Asda says it is to raise basic hourly pay for its retail staff by 18p in April, as a deadline for agreeing a new contract looms that could result in thousands losing their jobs.
The supermarket chain made the announcement as the clock ticks down to 2 November – Saturday – when staff must have signed so-called Contract 6, which aims to simplify terms of employment across the company.
Asda says the “vast majority” of the more than 100,000 workers affected have agreed the deal – which will already see their basic pay rise from £8.21 to £9 an hour from Sunday.
But Sky News has reported claims that up to 12,000 people are resisting the move – with Asda confirming just last week that it had no intention of backing down in the face of union opposition.
The GMB cites the end of paid breaks and argues that greater demands for flexible working will place too much strain on families and care commitments.
It described the planned pay rise as a “smokescreen” and said it showed the chain was “feeling the heat” from the contract row, with staff set to lose their jobs in the run-up to Christmas.
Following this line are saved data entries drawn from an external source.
Calculated properties

AM05 gives TaRuO4 [Cmmm] (remark: doubtful: it includes the strain energy of another functional's geometry) an E_f of -2.04 eV atom⁻¹.
MACE-MPA-0 (machine-learned potential) gives Pd2PtNi5 [Cmmm] an E_f of 0.01 eV atom⁻¹.
DFT-PBEsol gives NaLaZr2O6 [Amm2] an E_f of -3.26 eV atom⁻¹.
MACE-MPA-0 (machine-learned potential) predicts that TaMo3S8 [P-6m2] (remark: doubtful: it includes the strain energy of another functional's geometry) has an E_f of -0.88 eV atom⁻¹.
BLYP predicts that W3HfSi4 [Pmm2] (remark: doubtful: it includes the strain energy of another functional's geometry) has an E_f of 0.13 eV atom⁻¹.
DFT-PBE gives SnPbGe2 [R3m] an E_f of 0.15 eV atom⁻¹.
DFT-PBE gives La11Mn4In5Ga4 [Cmmm] an E_f of -0.30 eV atom⁻¹.
DFT-PBEsol gives a nanosheet of MoPtS4 (remark: doubtful: it includes the strain energy of another functional's geometry) an E_f of -0.27 eV atom⁻¹.
DFT-PBEsol gives Al2Cu3Co3 [R-3m] an E_f of -0.12 eV atom⁻¹.
WC predicts that Zn4Se3O [Cm] (remark: doubtful: it includes the strain energy of another functional's geometry) has an E_f of -0.74 eV atom⁻¹.
PET-OMat-S (machine-learned potential) gives In5NP3As [Cc] (Cc site ordering, fraction of unlike pairs = 47%) an E_f of -0.11 eV atom⁻¹.
DFT-PBEsol predicts that ordered Ta0.25Nb0.75C [Cmmm] (remark: doubtful: it includes the strain energy of another functional's geometry) has an E_f of -0.65 eV atom⁻¹.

Asda has described the 12,000 figure for potential job losses as “unsubstantiated speculation” and pledged to work with staff to ensure the right balance is struck as it brings in Contract 6, saying it does not want to lose any workers.
Hayley Tatum, senior vice president of people at Asda, said: “I’m pleased that we’re able to confirm a further increase in the basic rate of pay for our retail colleagues, which will be introduced next year, and give certainty to our colleagues despite an unpredictable economic landscape and challenging market.”
GMB national officer, Gary Carter, said: “Asda are using this 18p rise as a smokescreen to distract from the fact they plan to sack workers this weekend unless they sign a punishing new contract.
“It is unprecedented to announce an April pay rise in October – and Asda are clearly feeling the heat of opposition to the imposition of this contract.
“We do not yet know what inflation will be by that point, and so this could end up failing to keep pace with the cost of living.”